Producers check unions’ enterprise coercion

When President Obama’s critics talk about abuse of executive power, a National Labor Relations Board reference is close at hand. Questioning the constitutionality of three Board Members’ appointments, made when the administration deemed the Senate in recess, the U.S. District Court of Appeals for the District of Columbia Circuit ruled in January that the NLRB lacked a quorum in a 2012 decision for which Washington state employer Noel Canning sought review. The NLRB responded last month, petitioning for Supreme Court review of the appellate court ruling. Post-2011 Board orders would be jeopardized in the event the high court refuses to review the ruling, or upholds it.

Ideally, court actions will not affect two recent agency orders favoring Pennsylvania and New Jersey ready mixed producers, each pushing back against Teamsters locals’ attempts to restrain or divert commerce in violation of the National Labor Relations Act (NLRA).

Approving a Formal Settlement Stipulation between agency staff, charging party and respondent, the Board ordered Teamsters Local 107, Philadelphia, to cease and desist from activities aimed at intimidating employees of JDM Materials’ Huntingdon Valley, Pa., ready mixed plant, or obstructing the producer’s business with contractors D’Andrea Brothers Concrete Co. and Molly Construction, Inc.

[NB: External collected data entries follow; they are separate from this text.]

{"compound": "TiSi4C5", "space_group": "I-4", "system": "+1.2% biaxial strain in the (001) plane", "method": "MS0", "energy relative to the unstrained cell [meV/atom]": 3.369, "mean in-plane stress, positive in tension [GPa]": 4.102}
{"compound": "Gd6TeO12", "space_group": "R-3", "method": "HSE06 hybrid DFT", "volume [Å³/atom]": 14.2}
{"compound": "Zn2Sn2P3Sb", "space_group": "C2", "method": "r2SCAN meta-GGA", "electron effective mass [m_e]": 0.07}
{"compound": "Pb2SnS2Te", "space_group": "P-3m1", "system": "+2.4% uniaxial strain along [0001]", "method": "HSE06 hybrid DFT", "mean transverse strain [%]": -0.741}
{"compound": "Sr2Mg2CdAgSn4", "space_group": "C222", "method": "DFT-LDA", "formation energy [eV/atom]": -0.46}
{"compound": "Sc2AlGaW2O12", "space_group": "P-3", "method": "r2SCAN+D3(BJ)-ATM", "remark": "doubtful: it includes the strain energy of another functional's geometry", "formation energy [eV/atom]": -2.76}
{"compound": "intermetallic ScNi4Ag", "space_group": "F-43m", "system": "on the lattice of NdNi4Ag", "method": "DFT-LDA", "density of states within about 0.2 eV of the Fermi level [states/eV per atom]": 1.161}
{"compound": "AgInGeSe4", "space_group": "I-4", "system": "+1% uniaxial strain along [001]", "method": "r2SCAN-L", "volume [Å³/atom]": 27.0}
{"compound": "NaBaSF", "space_group": "P4/nmm", "system": "+2.4% uniaxial strain along [001]", "method": "TM", "energy relative to the unstrained cell [meV/atom]": 1.380, "uniaxial stress, positive in tension [GPa]": 0.935}
{"compound": "beryllium copper aluminum sulfide Be2CuAlS4", "space_group": "I-42m", "method": "M06-SX", "theoretical smallest direct gap [eV]": 3.780}
{"compound": "Ra2YSbO6", "space_group": "Fm-3m", "method": "r2SCAN meta-GGA", "bulk modulus [GPa]": 140}
{"compound": "titanium molybdenum boride TiMo3B4", "space_group": "Pmm2", "method": "DFT (PBEsol)", "remark": "without LO-TO splitting", "highest zone-center phonon [cm-1]": 700}
{"compound": "intermetallic BaAl2Ga2", "space_group": "I4/mmm", "method": "TM", "density of states within about 0.2 eV of the Fermi level [states/eV per atom]": 0.252}
{"compound": "titanium fluoride TiF", "space_group": "R-3m", "system": "+1% biaxial strain in the (0001) plane", "method": "r2SCAN+D3(BJ)", "remark": "doubtful: the average over energy may be far from the value at the Fermi level itself, and can even change the other way", "density of states within about 0.2 eV of the Fermi level [states/eV per atom]": 0.357, "mean Fermi velocity [10⁵ m/s]": 1.345}
{"compound": "Sr5Se2S2Te", "space_group": "Cm", "method": "DFT (PBEsol)", "static dielectric constant": 12.7}
{"compound": "LaZnSbN", "space_group": "R3m", "method": "r2SCAN meta-GGA", "density [g/cm³]": 6.112, "mean distance to the nearest neighbour [Å]": 2.224, "lattice constant a [Å]": 4.028, "lattice constant c [Å]": 19.72, "mean distance from the Sb site to its 3 nearest neighbours [Å]": 2.691}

surface formed by adsorbing HF on bare GaAs(110) at an areal density of 2.2 nm⁻², 1.35 nm² supercell; rev-vdW-DF2//r2SCAN+rVV10 (remark: r2SCAN+rVV10 missed its lab check on level shifts); shift of the vacuum level from the unmodified surface (against the potential deep in the slab) 0.60 eV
| Formula | Symmetry | Functional | Volume [Å^3/atom] |
|---|---|---|---|
| ordered Hf0.5Ti0.5Sn0.5Si0.5O4 | I-4m2, #119 | SevenNet-0+D3(BJ) (machine-learned potential) | 11.5 |
| RuRh3 | Imm2 | DFT-PBE | 14.0 |
| AlGa3NAs3 | Cm, #8 | GFN1-xTB (tight binding) | 20.1 |
| Mn2SiGe | P21 | DFT-PBEsol | 11.9 |
| Ta2NbGe6 | C222 | PET-MAD-S 1.6 (machine-learned potential) | 16.0 |
| ordered Cs0.75Rb0.25H | Pm-3m, #221 | DFT-PBEsol | 29.7 |
| AuCuSb2 | P-3m1 | DFT-PBE | 22.5 |
| WMoN | I41md, #109 | DFT-PBEsol | 11.9 |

DFT results

crystal  symmetry  case  method  calculated direct gap Eg,dir [eV]  experiment
BiSbS₃  Cm  -  r²SCAN+D3(BJ)  1.224  -
ordered InAs₀.₄Sb₀.₆ (11-20)  R3m  4.5 Å film  hybrid DFT (HSE06)  2.048  bulk InAs0.4Sb0.6 (alloy, F-43m): optical gap 0.1 eV (298 K, approximate composition of gap minimum; may be raised by Moss-Burstein shift, optical absorption)
ZrSnS₂Se₂  Pm  sheet, 1 layer  HSE03  0.947  -
wurtzite SiGe  P63mc  -  GLLB-SC  0.903  -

First-principles data

| Formula | Space group | Theory | Average distance between Cr and its 14 nearest neighbours [Å] |
|---|---|---|---|
| Mn12W2CrFe | Imm2 | GGA-PBEsol | 2.621 |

DFT results

LiCuClBr (space group Pm), 1 + 1 superlattice; GGA-PBEsol; static dielectric constant κ: 6
Li6O2BrCl (space group P4/mmm), 1/1 superlattice; GGA-PBEsol; static dielectric constant κ: 13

Computed values

| Compound | Case | Theory | Remark | net Ir loading per cycle at T = 200 °C [atoms/nm²] | net Ir loading per cycle at T = 300 °C [atoms/nm²] |
|---|---|---|---|---|---|
| thermal ALD of Ir on Ir(111) using sequential pulses of Ir(C2H4)2(acac), HI and H2 | doses: 10 Pa for 2 s then 100 Pa for 10 s then 100 Pa for 10 s, with 5 s purges, acac: acetylacetonate | a mean-field microkinetic model on rev-vdW-DF2 (worse than guessing on published processes) | this model missed its lab check; the model has no sink for the precursor's carbon, so any that stays limits growth; by-products leave only because the model's crowding weakens their binding; self-limited growth, with solid C favoured | 1.4 | 1.4 |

First-principles data

crystal; symmetry; case; method; remark; result; observed
La₂B₃Br; P6̄m2, No. 187; r2SCAN structure; LAK + Boltzmann transport with a constant mean free path; "the same calculation in r2SCAN missed its lab check; the mean Hall coefficient's sign depends on the scattering that is assumed"; "ordinary weak-field Hall coefficient at 295 K (negative if electron-like) (field along a) -10.4 ×10⁻¹⁰ m³/C; ordinary weak-field Hall coefficient at 295 K (negative if electron-like) (field along c) 1.07 ×10⁻¹⁰ m³/C; ordinary weak-field Hall coefficient at 295 K (negative if electron-like) (averaged over directions) -6.57 ×10⁻¹⁰ m³/C"; -
Lu-substituted polar orthorhombic Hf₀.₅Zr₀.₅O₂ with Lu on 6.25% of cation sites and 1.56% of the O sites vacant to compensate it; -; (111) film at -2% biaxial strain, one quasi-random Hf15Zr15Lu2O63 cell, single domain, axis 1 the long one and 3 along the polarization as counted from fluorite; DFT (PBEsol); not checked against measurements; "elastic constant C44 82 GPa; elastic constant C55 85 GPa; elastic constant C66 120 GPa"; -
bare r-SnO₂(110) (r = rutile); -; ligand transfer O* + CCl4 → O-CCl3* + Cl*, which hands Cl to a top Sn atom (originally bonded to 5 O), 1.29 nm² cell; r²SCAN+rVV10; "not checked against measurements; sensitive to the slab's thickness"; "adsorption energy before reaction (negative if bound) -0.94 eV; reaction energy (from the separated reactants to the product, at the best site found) -2.59 eV"; -
O⁻ formation from gaseous SO(OH) by electron-induced ion-pair dissociation, leaving S(OH)⁺; -; -; B2GP-PLYP-D3(BJ)//ωB97X-D3(BJ); not checked against measurements; thermochemical threshold energy at 0 K 12.85 eV; -
Ga(NEt2)3 adsorbed on α-cristobalite SiO2(101) with 4.9 single silanols per nm²; -; coverage 0.61 per nm², reacted: GaC12H31N3 (with H from the surface, on O); rev-vdW-DF2//r²SCAN+rVV10; "the same calculation in r2SCAN+rVV10 missed its lab check; counts from the monomer, though the vapour can be largely dimers; other products may be lower"; reactive adsorption energy from the gas (negative if exothermic) -2.45 eV; -
low-density amorphous InGaZnO₄ (5.53 g/cm³); -; "O atom (bonded to 2 In, 1 Ga and 1 Zn; 3.31 Å from the defect) at an O vacancy (charge +2; the missing O was bonded to 1 In, 1 Ga and 2 Zn; nearest metals Ga at 2.4 Å, In at 2.5 Å, Zn at 2.5 Å, Zn at 2.8 Å and Ga at 3.2 Å)"; r2SCAN meta-GGA; "such values missed their lab check; a learned potential made the glass"; "quadrupole coupling C_Q of ¹⁷O 2.87 MHz; field-gradient asymmetry η 0.76"; -
ordered Hf₀.₅Zr₀.₅O₂; Pc, No. 7; titanium substitutional on hafnium (Ti_Hf), polar orthorhombic phase, Hf and Zr in alternate (001) planes, charge -2, spin 1, about C1 symmetry, nucleus: Zr with 7 O at 2.05 to 2.34 Å, 3.38 Å from the atom with the most spin; r²SCAN on HSE06 geometries; not checked against measurements; quadrupole coupling eQVzz/h of ⁹¹Zr 18.6 MHz; -
non-crystalline In–Ga–Zn oxide with [In]:[Ga]:[Zn] = 2:1:2; -; 91 O atoms, defect-free, quenched sample 1; r2SCAN meta-GGA; "not checked against measurements; a learned potential made the glass"; "mean initial-state O 1s binding-energy shift (of the 4 bonded to 3 In, relative to the mean of all) -0.10 eV; mean initial-state O 1s binding-energy shift (of the 8 bonded to 3 In and 1 Zn, relative to the mean of all) -0.04 eV; mean initial-state O 1s binding-energy shift (of the 11 bonded to 1 In, 1 Ga and 1 Zn, relative to the mean of all) -0.05 eV; mean initial-state O 1s binding-energy shift (of the 6 bonded to 1 In, 1 Ga and 2 Zn, relative to the mean of all) 0.02 eV; mean initial-state O 1s binding-energy shift (of the 6 bonded to 1 In and 3 Zn, relative to the mean of all) 0.03 eV"; -
the aqueous cleavage of the Ge-H bond of GeH(GeH3)2-H (a cluster model of germanium) by HF; -; 1 further explicit water, etchant at 1 mol/L, direct path with no adduct; LC-ωPBE-D3(BJ)/SMD//B3LYP-D4; "this method missed its lab check; the change with temperature is unreliable; ωB97M-V's barriers for Ge and SiGe are far above those from measured etch rates"; log10 of the Eyring rate per bond in s⁻¹ (80 °C, 1 mol/L of etchant) -12.9; -
ZnO; -; zinc vacancy complexed with a magnesium substitutional on zinc (V_Zn–Mg_Zn), charge 0, spin 1, about C1 symmetry, nucleus: Zn with 4 O at 1.94 to 2.01 Å, 5.31 Å from the atom with the most spin; DD-PBE0 on HSE06 geometries; -; "quadrupole coupling eQVzz/h of ⁶⁷Zn 17.2 MHz; net spin on the atom (in its Voronoi cell) 0.005 electrons"; -
surface decomposition of CH₃N* to CH₂N* + H* on the Si termination of tetragonal-phase WSi₂(112); -; -; harmonic transition-state theory on RPBE//rev-vdW-DF2; the surface itself rearranges; "log10 of the forward rate constant in s⁻¹ (200 °C) 0.5; log10 of the forward rate constant in s⁻¹ (300 °C) 2.8; log10 of the forward rate constant in s⁻¹ (400 °C) 4.3; log10 of the backward rate constant in s⁻¹ (300 °C, per site at unit coverages) 2.1"; -
the aqueous cleavage of the Al-N bond of Al(OH)2(H2O)-NHAl(OH)2(H2O) (a cluster model of AlN) by OH⁻; -; 3 further explicit waters, etchant at 1 mol/L, hydrolysis; ωB97M-V/C-PCM//B3LYP-D4; "this method missed its lab check; the change with temperature is unreliable; the metal has fewer neighbors than in many solids, so may react far more easily than its film; the metal may hold too few waters; ωB97M-V's barriers on metals are below measured ones; forms with a further bridge, which can be much lower, were left out"; log10 of the Eyring rate per bond in s⁻¹ (80 °C, 1 mol/L of etchant) 7.0; -
bare Cu(111) surface; -; ordered monolayer of the thiol C12H23F3S (R-SH → RS* + ½ H2, R = 12,12,12-trifluorododecyl), 3.04 molecules per nm², 1 per cell; rev-vdW-DF2; without the metal adatoms that real thiolates bind; "number of gauche bonds in the tails 0 per cell; mean number of bonds to the surface 3 per molecule; mean bond length from the molecule's S to the surface's Cu 2.48 Å"; -
Si; -; hafnium interstitial defect (Hfᵢ), in its lowest form at each charge; HSE06 hybrid DFT; the spin is unsure; "transition level above valence band (+1/0) 0.87 eV; pressure coefficient of the transition level's height above the valence band (+1/0) -17 meV/GPa; pressure coefficient of the transition level's depth below the conduction band (+1/0) -1 meV/GPa"; Si (Fd-3m): defect level below the conduction band 0.4 eV (single crystal, for Hf, donor, interstitial, DLTS)
wz-GaN with a cation-site Sc concentration of 25%; -; (0001) film at -1% biaxial strain, one quasi-random Ga36Sc12N48 cell; r²SCAN+rVV10; -; "density 5.427 g/cm³; effective polar phonon frequency (perpendicular to c) 554 cm-1; effective polar phonon frequency (along c) 499 cm-1"; -
otherwise H-terminated Ge(110); -; loss peak (mostly the Ge-H stretch of GeH bonded to three Ge) in the infrared difference spectrum (after less before, reacting groups only, field normal to the surface, 20 cm-1 line width) of the step SiH4(g) → SiH3* + H* (at two bonded surface atoms (bare Ge and bare Ge)), 1.4 nm² cell; r²SCAN+rVV10; the product may have lower forms; harmonic wavenumber 2018 cm-1; -
unimolecular decomposition AsH₂Cl⁻ → H⁻ + AsHCl in vacuum; -; -; ωB97M-V//ωB97X-D3(BJ); not checked against measurements; dissociation energy at 0 K 3.02 eV; -
two-atom system of uncharged Mn and Sr in free space; -; lowest electronic state found, head-on collision, by centre-of-mass energy; scalar-relativistic ωB97M-V; not checked against measurements; "distance of closest approach (at 1000 eV) 0.579 Å; distance of closest approach (at 3000 eV) 0.3995 Å"; -
α-Al₂O₃(0001) (initially bare) at a coverage of 15.3 HCl/nm²; -; 1.37 nm² cell; r²SCAN+rVV10; "a rebuilt layer, which a real surface needn't reach; from a provisional projection"; "mean ICOHP of the intact back bonds to Al before the modification (surface O bonded to 1 H of the added atoms) -5.10 eV; mean ICOHP of the intact back bonds to Al after the modification (surface O bonded to 1 H of the added atoms) -4.67 eV"; -
gas-phase dissociative electron attachment e⁻ + SiF2(NHMe) → SiF2 + NHMe⁻; -; -; r²SCAN-D4//ωB97X-D3(BJ); not checked against measurements; thermochemical threshold energy at 0 K 2.17 eV; -
the gas-phase dissociation Et2O → OEt + C2H5; -; parent molecule: diethyl ether; CCSD(T)//ωB97X-D3(BJ); "not checked against measurements; a structure keeps a stray imaginary mode"; bond dissociation energy at 0 K 3.62 eV; -
the aqueous half-reaction [Mn(NH3)(H2O)5]³⁺ + H2O + e⁻ ⇌ [Mn(NH3)(H2O)6]²⁺; -; -; ωB97M-V/SMD//B3LYP-D4 with no outer waters and a literature proton hydration energy; "this method missed its lab check; the method's mean absolute error on like measurements is 0.49 V"; standard reduction potential vs SHE 1.97 V; -
Ni vacancy on the Al-terminated (111) surface of CsCl-type NiAl; -; ideal cut, lowest-energy termination; RPBE; "not checked against measurements; this ideal face wouldn't be stable in equilibrium"; effective formation energy (against the bulk, stoichiometric crystal at 300 °C) 1.03 eV; -
GaN; P6₃mc, No. 186; interstitial Na atom at the (112̄0) PSF, with a shift of 1/2[1-101], charge +1; PBEsol on r²SCAN geometries; not checked against measurements; segregation energy (on the lowest site in the fault, negative if bound) -2.524 eV; -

The settlement precludes Local 107 officials and members from blocking or otherwise preventing employees or vehicles from entering or leaving jobsites or facilities of JDM; hitting or spitting on vehicles attempting to cross picket lines; placing objects in front of vehicle windows in order to interfere with and obstruct the vision of drivers entering or leaving jobsites; attempting to remove employees from vehicles by force; causing damage to vehicles through the use of nails or other implements; and, threatening to inflict bodily harm upon employees attempting to make deliveries.

Attempted disruption of commerce with a pair of concrete contractors is also at the heart of another recent agency decision, favoring petitioner County Concrete Corp. of Kenvil, N.J. NLRB Administrative Law Judge Lauren Esposito found that Teamsters Local 560, Union City, N.J., repeatedly violated a NLRA section “prohibiting labor organizations and their representatives from threatening, coercing or restraining any person engaged in commerce, ‘where an object thereof is forcing or requiring any person to cease doing business with any other person.’”

Pursuant to NLRA Section 8, Judge Esposito ordered the union to cease and desist from threatening Sharp Concrete Corp. and Macedos Construction LLC with picketing with an object of forcing or requiring the contractors to stop doing business with County Concrete. In her discussion of the case, based mostly on April–December 2011 actions, she noted Local 560’s disputes with the producer, centered on claims that it was not paying mixer drivers area standards wages; County Concrete’s ongoing contract negotiations with another union, Teamsters Local 863; and, a letter from the Local 560 president alerting area building and transportation contractor associations that members conducting business with County Concrete would encounter picketing in accordance with the NLRB’s Moore Dry Dock standards for action at a secondary site.

The judge reviewed testimony of exchanges between Local 560 representatives and contractors on Jersey City and East Hanover, N.J., commercial building projects County Concrete was supplying; she determined that union threats in phone conversations violated the NLRA.

Under President Obama, the NLRB has drawn criticism for anti-business actions. Valid as certain of their points are, critics should acknowledge the agency’s respect for the law in the County Concrete and JDM cases.